Repeatability standard deviation comes from the data of a single design The repeatability standard deviation of the instrument can be computed in two ways.
1. It can be computed as the residual standard deviation from the design and should be available as output from any software package that reduces data from calibration designs. The matrix equations for this computation are shown in the section on solutions to calibration designs. The standard deviation has degrees of freedom $$\nu = n - m + 1$$ for n difference measurements and m items. Typically the degrees of freedom are very small. For two differences measurements on a reference standard and test item, the degrees of freedom is $$\nu = 1$$.
A more reliable estimate comes from pooling over historical data
1. A more reliable estimate of the standard deviation can be computed by pooling variances from K calibrations (and then taking its square root) using the same instrument (assuming the instrument is in statistical control).
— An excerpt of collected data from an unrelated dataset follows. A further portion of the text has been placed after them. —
First-principles data

rhombohedral AlGa<sub>4</sub>NP<sub>4</sub> (space group R3m), -3% isotropic strain within the (0001) plane | HSE06 | calculated minimum direct band gap 0.741 eV | strain energy 23.69 meV atom⁻¹ | direction-averaged in-plane stress σ<sub>ip</sub> (positive for tension) -7.213 GPa
cubic TiCo<sub>4</sub>Cu (space group F-43m) | MACE-MPA-0 (machine-learned potential) | compression modulus 194 GPa
hexagonal scandium monotelluride (space group P6<sub>3</sub>/mmc), -0.75% isotropic strain within the (10-10) plane | r2SCAN | lattice parameter c 13.65 Å | crystallographic density D<sub>x</sub> 5.680 g/cm3 | average nearest-neighbor distance 2.909 Å | shortest center-to-vertex distance in the Te coordination polyhedron 2.887 Å | maximum distance from Te to its first-shell neighbors 2.986 Å | strain along the (10-10) plane normal 0.816 %; vs experimental value: unstrained ScTe (P63/mmc): a = 4.097, c = 13.602 Å (293 K, diffraction); unstrained ScTe (hexagonal, P63/mmc): density 5.65 g/cm³ (298 K)
rhombohedral Ti<sub>2</sub>MoCo<sub>6</sub>Ni<sub>3</sub> (space group R3m) | HSE06 | calculated VBM–CBM gap 0.00 eV
tetragonal AuBGeS<sub>4</sub> (space group I-4), constrained to the AgBGeS<sub>4</sub> lattice | PBEsol | compression modulus 60 GPa
BaAl2HfO6 (space group R-3) | MACE-MPA-0+D3(BJ) (machine-learned potential) | volume per atom 14.5 Å³ per atom
rhombohedral IrBO<sub>3</sub> (space group R-3c) | HSE06 (remark: doubtful: two programs disagree under PBEsol) | extinction coefficient at 193 nm 0.308
trigonal VFeGaC (space group P-3m1) | MACE-MPA-0 (machine-learned potential) | elastic stiffness constant C<sub>44</sub> 72.69 GPa | isotropic Poisson ratio (VRH) 0.311 | speed of sound (longitudinal, polycrystalline) 6.218 km/s | transverse sound velocity v<sub>t</sub> of the polycrystalline aggregate 3.258 km/s | Debye temperature (elastic) 482.2 K
tetragonal Ti<sub>2</sub>RuNiBi<sub>2</sub> (space group I-42d), +0.8% isotropic strain within the (001) plane | r2SCAN+SOC | directionally averaged hole effective mass (harmonic mean) 0.692 m_0 | strain energy 1.643 meV atom⁻¹ | direction-averaged in-plane stress σ<sub>ip</sub> (positive for tension) 1.691 GPa
monoclinic VMoSe<sub>4</sub> (space group Cm) | r2SCAN+D3(BJ) | heat of formation -0.75 eV atom⁻¹
monoclinic ruthenium(VIII) oxide (space group C2/c) | HSE06+D3 | shortest center-to-vertex distance in the Ru coordination polyhedron 1.670 Å | maximum distance from Ru to its first-shell neighbors 1.670 Å
hexagonal Ba<sub>4</sub>Pt<sub>2</sub>AuZn (space group P-6m2) | r2SCAN+rVV10 | heat of formation -0.60 eV atom⁻¹
Cu3IrCd8 (space group Pm-3m) | r2SCAN+SOC | volume per atom 20.3 Å³ per atom
orthorhombic VRhCoIr (space group Pmmm), -1.6% isotropic strain within the (001) plane | PET-OMat-S (machine-learned potential) | volume per atom 12.7 Å³ per atom
rhombohedral CsIF<sub>2</sub> (space group R-3m) | HSE06 | calculated VBM–CBM gap 3.91 eV
CuSnBi (space group I4mm) | rVV10 (remark: doubtful) | average band velocity magnitude at E<sub>F</sub> 7.932 10⁵ m/s
monoclinic LiH<sub>4</sub>PCO<sub>3</sub> (space group P2<sub>1</sub>/c), uniaxial strain ε = -1.2% along [010] | r2SCAN+D3(BJ) | conduction-band effective mass 0.60 m_0
K2NiF4-type Ca2SiO4 (space group I4/mmm) | PBEsol | conduction-band effective mass 0.61 m_0
orthorhombic CoPdB<sub>2</sub> (space group Pmc2<sub>1</sub>) | SevenNet-l3i5 (machine-learned potential) | lowest zone-centre optic mode frequency (negative when imaginary) 81.65 cm⁻¹
C10H4Cl5NO2S (space group P-1) | BEEF-vdW | conduction-band effective mass 5.90 m_0
orthorhombic Cr<sub>2</sub>CN (space group Ama2) | PBEsol+DMFT | highest long-lived on-site d-electron moment in the paramagnetic (PM) phase 0.224 Bohr magnetons | maximum equal-time d-shell moment 1.882 Bohr magnetons | mass enhancement factor 1.352
Mn4Ru8SbAs3 (space group Pm-3m), -1.5% uniaxial strain along [001] | PBEsol | volume per atom 13.5 Å³ per atom
trigonal Pt<sub>3</sub>Ga<sub>2</sub> (space group P-3m1) | r2SCAN | density of states within about 0.2 eV of the Fermi energy 0.411 states/eV per atom
monoclinic Mg<sub>2</sub>SnGe<sub>2</sub>O<sub>8</sub> (space group C2/m) | G0W0+BSE | RI at 589 nm (incl. excitons) 1.901
tetragonal Ag<sub>2</sub>Bi<sub>2</sub>ZrO<sub>4</sub>Se<sub>2</sub> (space group I4/mmm), -1.5% isotropic strain within the (001) plane | r2SCAN | conduction-band effective mass 0.26 m_0
tetragonal TiW<sub>5</sub>Ge<sub>2</sub> (space group P-4m2), 12 GPa | r2SCAN | density of states within about 0.2 eV of the Fermi energy 0.387 states/eV per atom
cubic Zr<sub>3</sub>Pd (space group Pm-3n) | PBEsol | isotropic Poisson ratio (VRH) 0.392 | speed of sound (longitudinal, polycrystalline) 4.540 km/s | transverse sound velocity v<sub>t</sub> of the polycrystalline aggregate 1.917 km/s | Debye temperature (elastic) 238.7 K
Mg2ScSbO6 (space group R3) | r2SCAN (remark: doubtful) | directionally averaged hole effective mass (harmonic mean) 2.652 m_0
orthorhombic CsCoS<sub>2</sub> (space group Immm) | WC | density of states within about 0.2 eV of the Fermi energy 0.932 states/eV per atom | near-E<sub>F</sub> spin polarization -18.30 % | max. atomic spin moment m<sub>s</sub> 0.823 Bohr magnetons
rhombohedral TlGa<sub>3</sub>Al<sub>3</sub>Sb<sub>7</sub> (space group R3m) | HSE06 (remark: doubtful: it includes the strain energy of another functional's geometry) | heat of formation -0.20 eV atom⁻¹
hexagonal LuCo<sub>3</sub>CuC (space group P6/mmm), +1.6% [0001] uniaxial strain, lateral dimensions fixed | TASK | calculated VBM–CBM gap 0.00 eV
hexagonal KSnAs (space group P6<sub>3</sub>mc) | PBEsol | conduction-band effective mass 0.10 m_0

The formula for the pooled estimate is $${\large s}_1 = \sqrt{\frac{1}{\sum_{k} \nu_k}\sum_{k} \nu_k {\large s}_k^2} \,\, .$$
Level-2 standard deviation is estimated from check standard measurements The level-2 standard deviation cannot be estimated from the data of the calibration design. It cannot generally be estimated from repeated designs involving the test items. The best mechanism for capturing the day-to-day effects is a check standard, which is treated as a test item and included in each calibration design. Values of the check standard, estimated over time from the calibration design, are used to estimate the standard deviation.
Assumptions The check standard value must be stable over time, and the measurements must be in statistical control for this procedure to be valid. For this purpose, it is necessary to keep a historical record of values for a given check standard, and these values should be kept by instrument and by design.
Computation of level-2 standard deviation Given K historical check standard values, $$C_1, \, C_2, \, \ldots , \, C_K$$

the standard deviation of the check standard values is computed as $${\large s}_C = {\large s}_2 = \sqrt{\frac{1}{K-1} \sum_{k=1}^{K} \left( C_k - \overline{C}_{\small{\bullet}} \right)^2}$$ where $$\overline{C}_{\small{\bullet}} = \frac{1}{K} \sum_{k=1}^{K} C_k$$ with degrees of freedom $$\nu = K - 1$$.